While the internet was showing us we could laugh more warmly at the prequels, other properties within the Star Wars universe began to remind us that the stories took place in very rich settings, and set about redeeming some of the main characters who came off poorly in the movies. Most of this work, of course, was done by the Star Wars: The Clone Wars animated series, which takes place between Star Wars: Attack of the Clones and Star Wars: Revenge of the Sith. We got to see Anakin go from a mercurial teen to a sharp, innovative, and empathetic leader. Padmé's reputation as a shrewd stateswoman was fleshed out in much bigger detail. Obi-Wan ... well, actually, Obi-Wan was already a bright spot, and he stayed that way.
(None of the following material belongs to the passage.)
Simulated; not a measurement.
{"formula": "MgCr2S4", "space_group": "Fd-3m", "property": "lattice thermal conductivity", "of": {"temperature_K": 300}, "method": {"name": "the phonons' Boltzmann equation with three-phonon, four-phonon and isotope scattering but none by spins, and wave-like tunnelling between branches, on forces from r²SCAN", "program": "The DFT code, phono3py 4.13 and FourPhonon 1.3, with our own scripts for the force constants", "known_error": "In our test of r²SCAN near 300 K on 44 crystals that are bonded in three dimensions, it lay typically 13% above single crystals' measured values and 50% above polycrystals', and one in ten was off by a factor of 2. None of those was a metal or a magnet, or held hydrogen."}, "notes": ["The conductivity is a mean over directions, for the perfect lattice as it is at 0 K, whether or not that survives to this temperature.", "The force constants were fitted to the forces in 44 randomly displaced supercells, with Born charges found by perturbation theory with PBEsol+U, on the crystal as relaxed in that, with a U of 2.8 eV on Cr.", "The forces are those of the ferromagnetic state that was calculated, at 0 K. Heat that the spins carry is left out, and so is their scattering of phonons. That scattering would lower the lattice's part, above all where the spins are disordered. In our test at 300 K, MnF₂, MnO and MnTe, and NiO and Fe₂O₃ with a U, came out at 0.7 to 1.4 times their measured conductivities, but Cr₂O₃ at 3.4 times.", "The strongest bonds set the cubic forces' share, which says little of a loosely held atom.", "The carriers' medians are weighted by the heat that each mode carries, and that of the free path needn't be the product of the other two. These medians follow whichever modes still carry the heat, so more scattering can raise them.", "Branches are counted from the lowest at each wavevector.", "The phonons' mesh has 729 wavevectors, and a listed mode's share of the heat is that of all its equivalent wavevectors together. The modes nearest Γ also stand for the longer waves that the mesh misses, so their shares, and those of the lowest frequencies, depend on the mesh.", "Tunnelling between branches is in the conductivity, and is left out of the shares of the heat and of the medians.", "The crystal is taken as perfectly ordered, and any mixing of its elements on one kind of site, as in a solid solution, would usually lower the conductivity, and greatly if their masses differ widely.", "The heat capacity and the diffusivity too are the vibrations' alone.", "Wavevectors q are in the reciprocal axes of the conventional cell.", "The remaining notes are on the crystal's structure and ground state.", "r²SCAN can choose the wrong magnetic order, or give one to a crystal that really has none."], "caution": "The crystal's structure or ground state is in some doubt; see the notes after the results.", "structure": {"origin_choice": 2, "cell": {"a": 10.179}, "sites": [["Mg", "8a", 0.125, 0.125, 0.125], ["Cr", "16d", 0.5, 0.5, 0.5], ["S", "32e", 0.2626, 0.2626, 0.2626]], "relaxed_in": "r²SCAN", "starting_structure": "a calculated one from the Materials Project"}, "values": {"conductivity_W_per_m_K": 21, "isotopically_pure_conductivity_W_per_m_K": 21, "conductivity_in_100_nm_grains_W_per_m_K": 9.1, "frequency_below_which_heat_is_carried_in_100_nm_grains_cm-1": {"50%": 95, "90%": 235}, "percent_of_heat_by_the_lowest_three_branches_in_100_nm_grains": 61, "lattice_thermal_diffusivity_mm2_per_s": 11, "isochoric_heat_capacity_MJ_per_m3_K": 1.92, "heat_carriers": {"median_free_path_nm": 140, "median_speed_km_per_s": 3.4, "median_lifetime_ps": 35, "percent_of_heat_capacity_that_carries_half_the_heat": 0.96}, "frequency_below_which_heat_is_carried_cm-1": {"50%": 66, "90%": 164}, "percent_of_heat_by_frequency_cm-1": {"0 to 50": 36, "50 to 75": 19, "75 to 100": 21, "100 to 125": 5, "125 to 150": 6, "150 to 175": 4, "175 to 200": 2, "200 to 225": 1, "225 to 250": 2, "over 250": 4}, "percent_of_heat_by_branch": {"1": 23, "2": 33, "3": 25, "4": 1, "5": 3, "6": 4, "7 to 42": 12}, "modes_that_carry_the_most_heat": [{"branch": 3, "at": "q = (1/9, 1/9, 1/9)", "equivalent_wavevectors": 8, "frequency_cm-1": 43, "speed_km_per_s": 6.7, "lifetime_ps": 120, "percent_of_heat": 8.4}, {"branch": 2, "at": "q = (1/3, 1/9, 1/9)", "equivalent_wavevectors": 24, "frequency_cm-1": 43, "speed_km_per_s": 3.4, "lifetime_ps": 98, "percent_of_heat": 3.7}, {"branch": 2, "at": "q = (2/9, 2/9, 0)", "equivalent_wavevectors": 12, "frequency_cm-1": 39, "speed_km_per_s": 3.8, "lifetime_ps": 150, "percent_of_heat": 3.7}, {"branch": 3, "at": "q = (1/3, 1/9, 1/9)", "equivalent_wavevectors": 24, "frequency_cm-1": 76, "speed_km_per_s": 6.0, "lifetime_ps": 30, "percent_of_heat": 3.4}, {"branch": 2, "at": "q = (2/9, 0, 0)", "equivalent_wavevectors": 6, "frequency_cm-1": 28, "speed_km_per_s": 3.8, "lifetime_ps": 200, "percent_of_heat": 3.0}, {"branch": 1, "at": "q = (2/9, 0, 0)", "equivalent_wavevectors": 6, "frequency_cm-1": 28, "speed_km_per_s": 3.8, "lifetime_ps": 200, "percent_of_heat": 3.0}, {"branch": 3, "at": "q = (2/9, 0, 0)", "equivalent_wavevectors": 6, "frequency_cm-1": 44, "speed_km_per_s": 6.0, "lifetime_ps": 76, "percent_of_heat": 2.9}, {"branch": 1, "at": "q = (1/3, 1/9, 1/9)", "equivalent_wavevectors": 24, "frequency_cm-1": 40, "speed_km_per_s": 3.7, "lifetime_ps": 64, "percent_of_heat": 2.8}], "heat_capacity_weighted_anharmonic_linewidth_percent_of_frequency": 0.43, "cubic_forces_at_classical_thermal_displacements_percent_of_harmonic": 16, "four_phonon_percent_of_heat_carrying_phonons_scattering": 4, "tunnelling_percent_of_conductivity": 2}, "ground_state": {"method": "r²SCAN", "program": "dft", "energy_above_hull_meV_per_atom": 0, "magnetic_order": "ferromagnetic"}, "notes_on_the_results": {"notes": ["The conductivity would be 5% higher without four-phonon scattering, and 1% lower in the relaxation-time approximation.", "Our own correction for the longest sound waves, which phono3py's mesh samples poorly, gives 12% of the conductivity.", "The grains' walls are taken to scatter every phonon. The conductivity in grains includes 0.29 W/(m K) of tunnelling, which was calculated again with the walls' scattering added to the modes' widths.", "By the fitted force constants, the lowest optical mode at Γ is 132 cm⁻¹, with 54% of its kinetic energy on Cr and 46% on S; and the lowest mode of the waves that double the cell, at L, is 70 cm⁻¹, moving the atoms mostly across the wavevector, with 51% of its kinetic energy on S and 43% on Cr. A mode can be low because its atoms are heavy, so these shares needn't show which atom is held most loosely.", "A separate calculation of its harmonic spectrum, by frozen waves, found no imaginary mode at its own wavevectors.", "The remaining notes are on the crystal's structure and ground state.", "Without a U, the gap in r²SCAN of a compound with moments on an open d shell can be several times too narrow."]}, "run_times": {"this_property": ["Drawing of randomly displaced supercells: 1 s on 4 vCPUs (Intel Xeon).", "r²SCAN single point, 34 runs (spin-polarised): from 10 s (42 atoms, 9 k-points) to 52 s (70 atoms, 16 k-points) on 16 vCPUs, summing to 15 min.", "r²SCAN single point, 2 runs (spin-polarised): 4 s (56 atoms, 12 k-points) and 4 s (70 atoms, 9 k-points) on one H100 GPU.", "r²SCAN single point, 12 runs (spin-polarised): from 24 s (42 atoms, 12 k-points) to 4.7 min (70 atoms, 2×2×2 k-mesh) on 4 vCPUs, summing to 19 min.", "PBEsol+U single point, 2 runs (14 atoms, spin-polarised): 7 s (4×4×4 k-mesh) and 7 s (6×6×6 k-mesh) on 4 vCPUs (Intel Xeon).", "PBEsol+U relaxation (14 atoms, 4×4×4 k-mesh, spin-polarised, 5 steps): 32 s on 4 vCPUs (Intel Xeon Platinum 8124M).", "PBEsol+U single point with band energies, 3 runs (14 atoms, 6×6×6 k-mesh, spin-polarised): from 8 s (bands at 10 k-points) to 29 s (bands at 21 k-points) on 4 vCPUs, summing to 52 s.", "PBEsol+U DFPT permittivity and Born charges with their ground state (14 atoms, 4×4×4 k-mesh, further k-points of its own for the field's response, spin-polarised): 21 s on 16 vCPUs (AMD EPYC).", "phono3py and FourPhonon, phonon Boltzmann transport with three-phonon scattering and randomly sampled four-phonon processes, after a fit of force constants to given forces (14 atoms, 729 three-phonon q-points): 78 s on 16 vCPUs (AMD EPYC).", "Together these used 5.9 vCPU-hours and 8 s of an H100."]}}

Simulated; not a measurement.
{"material": "amorphous SiO₂/largely crystalline HfO₂ with an oxide layer of 50% Ba and 50% Ga", "family": "dipole layers between amorphous silica and largely crystalline hafnia", "design": {"dopant": "Ga", "codopant": "Ba", "share": 50}, "added_cations_1e14_per_cm2": {"Ba": 3.63, "Ga": 3.63}, "method": "Learned potentials made this structure. NEP89 quenched the two films, and PET-MAD relaxed them, and then, with every mass set to 25 u, melted the middle of the stack at 5000 K, held it at 3200 K for 4.5 ps, cooled it to 1400 K in 9 ps and then to 100 K, and relaxed it. r²SCAN at 500 eV (PAW, Γ point, dipole correction) then relaxed it for up to 12 steps, towards 0.12 eV/Å. Atoms tagged 0 stayed where the potentials put them, and those tagged 2 moved as one body. The undoped stacks' and crystalline oxides' values were calculated beforehand in the DFT code, with the same PAW files. A threshold shift is the vacuum step of a blank, which is the same stack with a layer of HfO₂, less this stack's.", "check_against_measurements": "This method missed its check: for six elements, differences between mean shifts were 0.32 V off, where 0.25 was allowed and predicting no change gives 0.44. That supports a large change's direction, and not its size. The other quantities are unchecked. No measured shift was compared for Ba. No measured shift was compared for Ga.", "limits": "There is no silicon channel, gate metal or fixed charge, and the layer was put at the interface by hand. The potentials have no explicit long-range electrostatics. PET-MAD's energies favour large dipoles more than r²SCAN's do, so it probably exaggerates differences between layers. The slab's free faces can set its gap. The melt's height is fixed by an assumed volume for each oxide, which the added thickness mostly repeats.", "note": "This is one small glass. Its step scatters from glass to glass by 0.6 to 1.2 V, depending on the layer, so only the mean of many is a prediction. A state's shares are as the DFT code divides it among the atoms, and another division would give other shares.", "zero_of_the_shifts": "The blank only adds HfO₂ to HfO₂, which should shift nothing, yet its vacuum step lies 0.26 ± 0.05 V from that of the stack with no layer, for an unknown cause. So the zero of these shifts is unsure by about that much, and those from the blank were mostly more negative than the measured ones.", "threshold_shift_of_all_cells_V": {"mean": -0.695, "standard_error": 0.082, "cells": 128, "mean_from_the_stack_with_no_layer": -0.43}, "r2SCAN": {"vacuum_step_hafnia_less_silica_eV": -1.094, "slab_gap_eV": 4.307, "highest_filled_state_shares": {"Si": 0.0, "O": 0.9, "Hf": 0.04, "Ga": 0.0, "Ba": 0.06}, "lowest_empty_state_shares": {"Si": 0.02, "O": 0.54, "Hf": 0.26, "Ga": 0.12, "Ba": 0.07}, "threshold_shift_V": -0.927, "largest_force_left_eV_per_angstrom": 0.146, "dopants": {"Ba": {"effective_coordination_number": 5.56, "oxygen_bond_angstrom": 2.746, "share_of_its_oxygens_on_Si": 0.4, "share_of_its_oxygens_on_Hf": 0.65}, "Ga": {"effective_coordination_number": 3.93, "oxygen_bond_angstrom": 1.849, "share_of_its_oxygens_on_Si": 0.13, "share_of_its_oxygens_on_Hf": 0.8}}, "Si_O_Si_bridges": 45, "oxygens_on_one_Si": 6, "O_O_bonds": 0}, "structure_from_the_learned_potentials": {"cell_angstrom": [10.5, 10.5, 29.0], "elements": "Si O O Si O O Si O O O O O O O O O O O Si Si O Si O O O O Si Si O O Si O O Si Si O Si O Si Si O O O O Si Si O O O O O O O Si Si O O O Si Si Si O O Si O O O Si O O O Si O Hf Hf O Hf O O O Hf O O Hf O O O O O O Hf Hf Hf O O O O Hf O Hf Hf O O Hf Hf O O Hf O Hf Hf O Hf O Hf O Hf O O O O O Hf O O Hf O O O Hf O O O O O O O O O O O Hf O Hf Ga Ba O O O O Ba Ga O O O Ga Ba O O O Ga Ba", "tags": "110110010111001001101111011001000100010100000111100100100011011010001010111222122112212221121211222211121221122221121111221122121121211221221112111111111111111111", "positions_angstrom": [[3.173, 9.652, 10.886], [3.444, 6.613, 9.806], [6.627, 9.704, 5.369], [9.57, 0.972, 10.927], [9.092, 6.213, 11.794], [6.718, 4.893, 7.563], [4.509, 2.993, 8.276], [5.876, 2.956, 9.153], [7.6, 8.615, 7.661], [0.297, 0.779, 11.981], [8.534, 8.74, 12.499], [5.786, 7.539, 9.528], [5.556, 5.339, 5.226], [1.045, 4.351, 5.886], [4.36, 9.984, 9.855], [8.348, 3.036, 8.226], [1.243, 9.675, 5.5], [7.667, 4.63, 10.139], [9.704, 7.742, 12.049], [0.204, 8.68, 6.276], [3.82, 8.338, 11.596], [7.406, 9.783, 11.861], [2.885, 0.415, 11.866], [10.422, 8.094, 10.635], [4.457, 6.346, 7.345], [8.189, 0.736, 11.706], [4.692, 7.182, 10.692], [7.862, 9.688, 6.446], [9.864, 2.401, 6.189], [10.326, 4.873, 9.892], [4.021, 10.445, 8.386], [7.293, 3.114, 5.778], [2.915, 6.08, 5.253], [0.415, 3.329, 9.774], [3.371, 5.82, 8.408], [4.822, 3.277, 6.696], [7.117, 3.914, 8.807], [9.893, 10.472, 9.689], [1.555, 5.878, 6.142], [8.916, 5.657, 10.254], [3.652, 4.265, 8.825], [3.831, 10.454, 5.265], [1.917, 5.953, 7.723], [3.85, 1.557, 8.475], [6.113, 4.17, 6.224], [1.704, 1.583, 11.968], [8.42, 6.925, 9.358], [9.562, 7.883, 15.767], [6.132, 9.892, 12.777], [1.891, 1.73, 6.118], [5.171, 9.845, 7.404], [1.621, 2.763, 10.799], [8.015, 0.734, 6.934], [0.844, 2.901, 6.623], [0.456, 8.12, 14.912], [9.223, 9.119, 5.768], [2.683, 10.059, 7.55], [0.941, 3.118, 8.236], [0.353, 9.19, 9.49], [7.277, 8.107, 9.185], [2.395, 0.167, 6.063], [5.447, 6.246, 11.735], [0.142, 7.558, 13.352], [8.362, 2.306, 6.755], [1.87, 9.455, 9.976], [4.749, 7.971, 5.346], [0.517, 7.113, 5.885], [4.431, 6.442, 5.731], [7.388, 9.287, 10.284], [0.293, 8.938, 7.883], [9.66, 2.461, 10.328], [5.069, 9.499, 5.805], [9.979, 9.201, 18.168], [6.546, 2.195, 19.673], [4.085, 3.823, 18.436], [3.779, 9.159, 21.955], [4.897, 7.411, 22.244], [6.262, 0.408, 23.716], [2.115, 10.17, 18.509], [3.778, 5.664, 21.955], [4.894, 0.41, 22.241], [1.446, 6.981, 15.481], [7.565, 7.659, 19.474], [7.56, 9.153, 23.344], [3.779, 2.162, 21.953], [10.305, 7.335, 20.134], [9.03, 5.657, 21.956], [6.306, 2.154, 21.758], [8.704, 0.404, 23.766], [3.855, 4.322, 16.426], [8.414, 7.812, 17.491], [2.312, 9.158, 23.348], [0.958, 5.751, 19.638], [3.455, 3.912, 23.768], [8.671, 3.645, 16.146], [5.161, 3.833, 20.159], [8.704, 3.902, 23.765], [4.894, 3.912, 22.241], [8.709, 7.406, 23.772], [7.557, 2.153, 23.342], [3.856, 0.534, 18.192], [7.757, 3.898, 19.704], [6.275, 4.853, 14.64], [2.309, 2.16, 23.343], [2.091, 5.546, 16.618], [1.013, 3.91, 23.717], [9.031, 9.153, 21.955], [0.895, 9.09, 19.604], [2.201, 7.54, 19.449], [10.148, 7.405, 22.247], [10.144, 3.905, 22.242], [1.06, 9.148, 21.764], [7.56, 5.654, 23.344], [10.491, 0.473, 20.134], [6.353, 9.276, 19.597], [3.461, 7.412, 23.774], [8.979, 0.464, 18.606], [5.132, 7.319, 20.069], [2.667, 5.15, 18.769], [5.092, 0.513, 20.08], [6.308, 9.152, 21.76], [6.267, 7.406, 23.718], [9.122, 3.835, 18.006], [0.102, 3.894, 20.059], [6.263, 3.908, 23.716], [2.309, 5.66, 23.347], [10.368, 2.052, 18.127], [1.056, 2.154, 21.76], [7.823, 2.022, 18.015], [5.346, 6.039, 16.119], [6.307, 5.655, 21.759], [3.694, 6.937, 17.035], [1.057, 5.654, 21.762], [7.496, 9.67, 17.842], [4.387, 6.731, 14.482], [3.455, 0.411, 23.766], [9.029, 2.153, 21.952], [1.421, 4.206, 15.236], [1.018, 7.405, 23.723], [1.014, 0.41, 23.717], [7.671, 0.428, 20.092], [6.823, 5.734, 19.605], [4.781, 9.192, 18.277], [10.145, 0.404, 22.242], [3.869, 7.61, 18.718], [8.83, 5.566, 14.616], [5.256, 2.177, 18.05], [3.789, 0.717, 16.249], [2.69, 2.292, 18.905], [1.893, 2.172, 13.446], [6.383, 2.343, 15.664], [5.046, 5.474, 13.309], [8.378, 5.804, 18.124], [0.37, 5.245, 17.711], [1.143, 9.544, 14.867], [2.582, 3.763, 13.988], [1.215, 1.276, 15.916], [3.994, 4.028, 13.033], [5.658, 5.252, 18.066], [6.876, 7.271, 16.323], [0.993, 2.189, 19.699], [4.075, 9.26, 14.325]]}, "structure_after_r2SCAN": {"cell_angstrom": [10.5, 10.5, 29.0], "elements": "Si O O Si O O Si O O O O O O O O O O O Si Si O Si O O O O Si Si O O Si O O Si Si O Si O Si Si O O O O Si Si O O O O O O O Si Si O O O Si Si Si O O Si O O O Si O O O Si O Hf Hf O Hf O O O Hf O O Hf O O O O O O Hf Hf Hf O O O O Hf O Hf Hf O O Hf Hf O O Hf O Hf Hf O Hf O Hf O Hf O O O O O Hf O O Hf O O O Hf O O O O O O O O O O O Hf O Hf Ga Ba O O O O Ba Ga O O O Ga Ba O O O Ga Ba", "tags": "110110010111001001101111011001000100010100000111100100100011011010001010111222122112212221121211222211121221122221121111221122121121211221221112111111111111111111", "positions_angstrom": [[3.25, 9.65, 10.89], [3.447, 6.64, 9.785], [6.627, 9.704, 5.369], [9.682, 1.022, 10.961], [9.161, 6.249, 11.74], [6.718, 4.893, 7.563], [4.509, 2.993, 8.276], [5.874, 2.966, 9.156], [7.6, 8.615, 7.661], [0.394, 0.929, 12.044], [8.766, 8.781, 12.496], [5.797, 7.591, 9.485], [5.556, 5.339, 5.226], [1.045, 4.351, 5.886], [4.417, 9.984, 9.839], [8.348, 3.036, 8.226], [1.243, 9.675, 5.5], [7.704, 4.612, 10.142], [9.859, 7.748, 11.955], [0.204, 8.68, 6.276], [3.913, 8.332, 11.592], [7.565, 9.74, 11.865], [2.961, 0.461, 11.79], [10.444, 8.055, 10.484], [4.457, 6.346, 7.345], [8.29, 0.723, 11.694], [4.726, 7.178, 10.647], [7.862, 9.688, 6.446], [9.864, 2.401, 6.189], [10.366, 4.899, 9.864], [4.021, 10.445, 8.386], [7.293, 3.114, 5.778], [2.915, 6.08, 5.253], [0.45, 3.359, 9.766], [3.371, 5.82, 8.408], [4.822, 3.277, 6.696], [7.117, 3.914, 8.807], [10.057, 10.539, 9.727], [1.555, 5.878, 6.142], [8.945, 5.659, 10.218], [3.652, 4.265, 8.825], [3.831, 10.454, 5.265], [1.917, 5.953, 7.723], [3.85, 1.557, 8.475], [6.113, 4.17, 6.224], [1.838, 1.664, 11.929], [8.417, 6.875, 9.287], [9.948, 7.892, 15.458], [6.292, 9.795, 12.779], [1.891, 1.73, 6.118], [5.171, 9.845, 7.404], [1.694, 2.821, 10.742], [8.015, 0.734, 6.934], [0.844, 2.901, 6.623], [0.805, 8.245, 14.619], [9.223, 9.119, 5.768], [2.683, 10.059, 7.55], [0.941, 3.118, 8.236], [0.436, 9.213, 9.466], [7.312, 8.089, 9.174], [2.395, 0.167, 6.063], [5.494, 6.131, 11.554], [0.488, 7.577, 13.098], [8.362, 2.306, 6.755], [1.951, 9.407, 9.982], [4.749, 7.971, 5.346], [0.517, 7.113, 5.885], [4.431, 6.442, 5.731], [7.528, 9.221, 10.301], [0.293, 8.938, 7.883], [9.7, 2.511, 10.355], [5.069, 9.499, 5.805], [10.422, 9.3, 17.824], [7.013, 2.303, 19.351], [4.519, 3.901, 18.129], [4.295, 9.267, 21.629], [5.412, 7.518, 21.918], [6.777, 0.516, 23.39], [2.55, 10.295, 18.168], [4.293, 5.772, 21.63], [5.41, 0.517, 21.916], [1.965, 7.32, 15.255], [8.04, 7.733, 19.152], [8.076, 9.261, 23.019], [4.295, 2.269, 21.628], [10.79, 7.433, 19.801], [9.545, 5.764, 21.63], [6.821, 2.261, 21.432], [9.22, 0.511, 23.441], [4.243, 4.319, 16.13], [8.829, 7.907, 17.158], [2.827, 9.266, 23.023], [1.462, 5.87, 19.295], [3.971, 4.019, 23.442], [9.286, 3.558, 15.851], [5.652, 3.952, 19.832], [9.22, 4.01, 23.44], [5.41, 4.02, 21.916], [9.225, 7.513, 23.447], [8.072, 2.261, 23.016], [4.316, 0.631, 17.914], [8.245, 4.007, 19.409], [6.896, 4.966, 14.406], [2.824, 2.268, 23.018], [2.615, 5.752, 16.253], [1.528, 4.018, 23.392], [9.546, 9.261, 21.629], [1.34, 9.194, 19.261], [2.674, 7.677, 19.108], [10.664, 7.513, 21.921], [10.66, 4.013, 21.917], [1.575, 9.256, 21.439], [8.075, 5.762, 23.019], [10.96, 0.566, 19.814], [6.841, 9.369, 19.278], [3.976, 7.52, 23.449], [9.422, 0.567, 18.296], [5.619, 7.388, 19.745], [3.2, 5.325, 18.456], [5.576, 0.622, 19.761], [6.823, 9.259, 21.435], [6.783, 7.513, 23.392], [9.597, 3.908, 17.705], [0.599, 4.013, 19.727], [6.778, 4.016, 23.39], [2.824, 5.768, 23.022], [10.848, 2.157, 17.858], [1.571, 2.261, 21.434], [8.291, 2.134, 17.734], [5.901, 6.09, 15.853], [6.822, 5.763, 21.434], [4.249, 7.064, 16.712], [1.573, 5.762, 21.436], [7.935, 9.788, 17.546], [4.63, 6.426, 14.288], [3.97, 0.519, 23.44], [9.544, 2.26, 21.626], [1.887, 4.579, 14.781], [1.533, 7.512, 23.397], [1.529, 0.518, 23.391], [8.148, 0.522, 19.793], [7.287, 5.807, 19.274], [5.221, 9.297, 18.004], [10.66, 0.512, 21.917], [4.352, 7.685, 18.418], [9.581, 5.396, 14.364], [5.708, 2.266, 17.736], [4.231, 0.796, 15.967], [3.153, 2.394, 18.637], [2.178, 2.35, 13.331], [6.585, 2.358, 15.239], [5.536, 5.299, 13.138], [8.805, 5.872, 17.707], [0.896, 5.387, 17.357], [1.364, 9.717, 14.5], [3.177, 3.782, 13.88], [1.609, 1.318, 15.717], [4.761, 3.632, 13.168], [6.132, 5.272, 17.719], [7.197, 7.518, 16.069], [1.457, 2.289, 19.412], [4.297, 9.058, 14.363]]}, "run_times": ["melt and quench of 2 cells with the learned potential PET-MAD, 64 runs (162 atoms): 2,363 to 5,085 s each on 4 vCPUs (AMD EPYC, Intel Xeon).", "r²SCAN relaxation, 128 runs (162 atoms): 105 to 721 s each on 16 vCPUs (AMD EPYC, Intel Xeon).", "HSE06 single point, 4 runs (162 atoms): 420 to 1,134 s each on 16 vCPUs (AMD EPYC, Intel Xeon)."]}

The result of these two driving forces is an ecosystem on the internet that’s basically devoted to loving the prequels. This is not because they’re now Actually Good, or because The Clone Wars outright repairs the movies’ flaws — it’s because we can love the prequels’ characters for the silly and absurd people they are, while still enjoying who they are. Anakin’s hatred of sand, the “angel” question, “Hello, there” finding its way into the Ewan McGregor Cinematic Universe — there’s just so many instances of bad or strange lines taking on new lives of their own.
All of this shows how the internet grew the prequels into an unexpected cultural force that probably few people could have anticipated. Even Zoomers are taking to TikTok to embrace the prequels in their own right, despite never having grown up with them. Obi-Wan’s drop on General Grievous on Utapau encouraged so many short videos of people imitating Grievous’ multi-limbed body. Anakin frying to a crisp is one of the first things on everyone’s mind when they see something on fire.
One of my favorite memes encapsulates the influence the prequels now have that extends beyond just nerdy Star Wars fans. Behold: the Taylor Armstrong / cat meme, but prequelized. Already a marriage of feline bizarreness and Real Househouswive iconography, the addition of Obi-Wan and Anakin in the first panel just makes sense, doesn’t it? And of course, it’s Yoda at the dinner table at the other end of Anakin’s wrath. It’s a meme that is at once so ingrained in distinct niches of pop culture and humor, and yet puts them all together into something that nearly anyone who’s plugged into TV and movies can appreciate.
All of this honestly feels like the type of stuff that makes the other several hundred minutes that make up these movies worth it. It’s not simply that the internet has given the prequels a new lease on life — the internet has effectively cemented the legacy of the prequels, perhaps not as great films, but as cultural touchstones.